Here is a second reason for this stance of mine. For every ten students I inspire, encourage, cajole or, OK, OK, nag to take up a life of the intellectual, oh, five to seven of them might succeed. However, I think I would be very lucky indeed with a one-in-ten success rate in the other direction. That is, for these kids to not only be successful in business, but to also keep that white hot appreciation of economic liberty burning over the many decades necessary for them to have enough money to contribute significantly to groups such as the Mises Institute. Why? Because just about everything they do in an academic field (certainly including journalism, working as a free-market think tank analyst, etc.) will further buttress their beliefs, and encourage them in their libertarianism.
To be sure, we are not talking anything like 100 percent here. As a professor, there are still exams to be graded, committee meetings to attend, etc. But, in contrast, almost nothing in the business world promotes the ideas of liberty, apart from exemplifying it, as does all marketplace activity. They will be concerned about the IRS, or the regulatory bureau, or staying one step ahead of their competitors, or satisfying consumers, or with paying off housing inspectors, or with building a better mouse (of the Disney or computer variety) or mousetrap. I think it is the rare young person, the very rare one, who can keep within him burning the flame of liberty after decades of this sort of thing.
It would be interesting to conduct a survey amongst the present donors of the Mises Institute: how many of them were fervent libertarians as young people, and kept this “fire in their belly” going strong for decades while working in the business community? How many were, instead, “born again”: later in life, after much success in commerce, they came to realize the contribution to civilization of this organization? I suspect that the latter will predominate.

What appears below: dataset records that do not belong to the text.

Estimates for ideal, clean interfaces

| Compound | Theory | Remark | Work of separation [J/m²] |
|---|---|---|---|
| titanium(0001)/rock salt-type vanadium nitride (001) stack | ML-estimated r2SCAN+rVV10 | this method has passed no lab check, and failed one on pairs that react | 3.91 |
| Im-3m Ta(110) on P-3m1 Mg3Sb2(10-11) | ML-estimated r2SCAN+rVV10 | this method failed a lab check: work of separation | 2.12 |
| tetragonal lanthanum copper oxyselenide (102) on top of half-Heusler niobium iron antimonide (110) | ML-estimated r2SCAN+rVV10 | - | 1.42 |
| Pm-3m NdZn(111) on Fm-3m Au(111) | ML-estimated r2SCAN+rVV10 | - | 2.92 |
| bcc lithium(100) on top of tetragonal strontium orthotitanate (001) | ML-estimated r2SCAN+rVV10 | this method failed a lab check: work of separation | 1.03 |
| orthorhombic Ti$_6$Ge$_5$(010) on top of fcc copper(111) | ML-estimated r2SCAN+rVV10 | - | 2.77 |
| Chevrel-phase Mo$_3$Te$_4$(10$\bar{1}$1) on top of kagome CoSn(20$\bar{2}$1) | ML-estimated r2SCAN+rVV10 | - | 1.08 |
| Fm-3m Ir(111) on Pmmn CuTe(001) | ML-estimated r2SCAN+rVV10 | - | 1.55 |
| tetragonal rubidium tetrafluoroaluminate (001) on top of hafnium oxide (001) (Pbca) | ML-estimated r2SCAN+rVV10 | - | 0.28 |
| fcc silver(110) on top of tetragonal yttrium tetraboride (110) | ML-estimated r2SCAN+rVV10 | - | 2.55 |
| P63/mmc Ta2GaC(0001) on P63mc CdS(0001)B | ML-estimated r2SCAN+rVV10 | this method failed a lab check: work of separation | 3.24 |
| Fm-3m YB12(100) on Pm-3m LaAlO3(100) | ML-estimated r2SCAN+rVV10 | this method failed a lab check: work of separation | 2.07 |
| orthorhombic GaO$_2$H(100) on top of cubic lead telluride (100) | ML-estimated r2SCAN+rVV10 | - | 0.42 |
| P6322 BaAl2O4(0001) on P63mc BeO(0001)A | ML-estimated r2SCAN+rVV10 | - | 2.68 |
| fcc cobalt(111) on top of tetragonal molybdenum disilicide (001) | ML-estimated r2SCAN+rVV10 | - | 4.02 |
| rhombohedral diyttrium carbide (0001) on top of bcc molybdenum(100) | ML-estimated r2SCAN+rVV10 | - | 2.89 |
| Im-3m Ta(110) on I-42d ZnSnP2(110) | ML-estimated r2SCAN+rVV10 | this method failed a lab check: work of separation | 2.98 |
| rhombohedral LiPb(11$\bar{2}$0) on top of cubic scandium monoselenide (100) | ML-estimated r2SCAN+rVV10 | - | 0.61 |
| rock-salt holmium monosulfide (100) on top of rhombohedral strontium nitride bromide (10$\bar{1}$1) | ML-estimated r2SCAN+rVV10 | this method failed a lab check: work of separation | 0.68 |
| δ-Ni$_2$Si(001) on top of orthorhombic Ge$_2$ON$_2$(110) | ML-estimated r2SCAN+rVV10 | this method failed a lab check: work of separation | 2.63 |
| silica(101) (I$\bar{4}$2d) on top of trigonal calcium metaantimonate (11$\bar{2}$0) | ML-estimated r2SCAN+rVV10 | - | 2.75 |
| orthorhombic copper monotelluride (001) on top of tetragonal Sr$_3$Ti$_2$O$_7$(001) | ML-estimated r2SCAN+rVV10 | this method failed a lab check: work of separation | 0.33 |
| I4/mmm NbPd3(101) on P212121 GeF2(011) | ML-estimated r2SCAN+rVV10 | this method failed a lab check: work of separation | 2.7 |
| hexagonal cobalt(0001) on top of cubic cesium hexachloroplatinate (111) | ML-estimated r2SCAN+rVV10 | this method failed a lab check: work of separation | 0.7 |
| Pa-3 PtAs2(110) on F-43m AlSb(110) | ML-estimated r2SCAN+rVV10 | - | 1.44 |
| monoclinic zirconium tritelluride (001) on top of cubic scandium oxide (110) | ML-estimated r2SCAN+rVV10 | this method failed a lab check: work of separation | 0.46 |
| 413 MAX phase AlTi$_4$N$_3$(0001) on top of orthorhombic Li$_2$PdO$_2$(001) | ML-estimated r2SCAN+rVV10 | this method failed a lab check: work of separation | 4.32 |
| Heusler Co$_2$FeSi(111) on top of fcc platinum(100) | ML-estimated r2SCAN+rVV10 | - | 5.49 |
| hexagonal hafnium(0001) on top of rhombohedral thallium bismuth telluride (01$\bar{1}$2) | ML-estimated r2SCAN+rVV10 | this method failed a lab check: work of separation | 2.18 |
| hexagonal samarium(0001) on top of cubic boron phosphide (110) | ML-estimated r2SCAN+rVV10 | this method failed a lab check: work of separation | 2.87 |
| I41md TaAs(103) on P21/c HfO2(10-1) | ML-estimated r2SCAN+rVV10 | this method failed a lab check: work of separation | 1 |
| I4/mcm Nb5Ge3(101) on I41/amd TiO2(101) | ML-estimated r2SCAN+rVV10 | this method failed a lab check: work of separation | 2.17 |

What about doing both? That is, having careers both as an intellectual and as a businessman? I know of only a mere handful of cases where people have made important contributions in these two very different fields. This must be the overwhelming exception, not the general rule. This is due to the power of specialization and the division of labor. How many professional tennis players are also world-class violinists? How many really good movie actors are physicians? Even Michael Jordan, perhaps the best basketball player who ever dunked a ball, was a total failure at baseball, a not completely unrelated enterprise.
So I shall continue to refer those of my very best students who are interested in promoting liberty and Austrian economics on a full-time professional basis to do just that. If there is one thing I am passionate about, it is passing on to the next generation the baton that Murray Rothbard a while ago passed on to me and my contemporaries.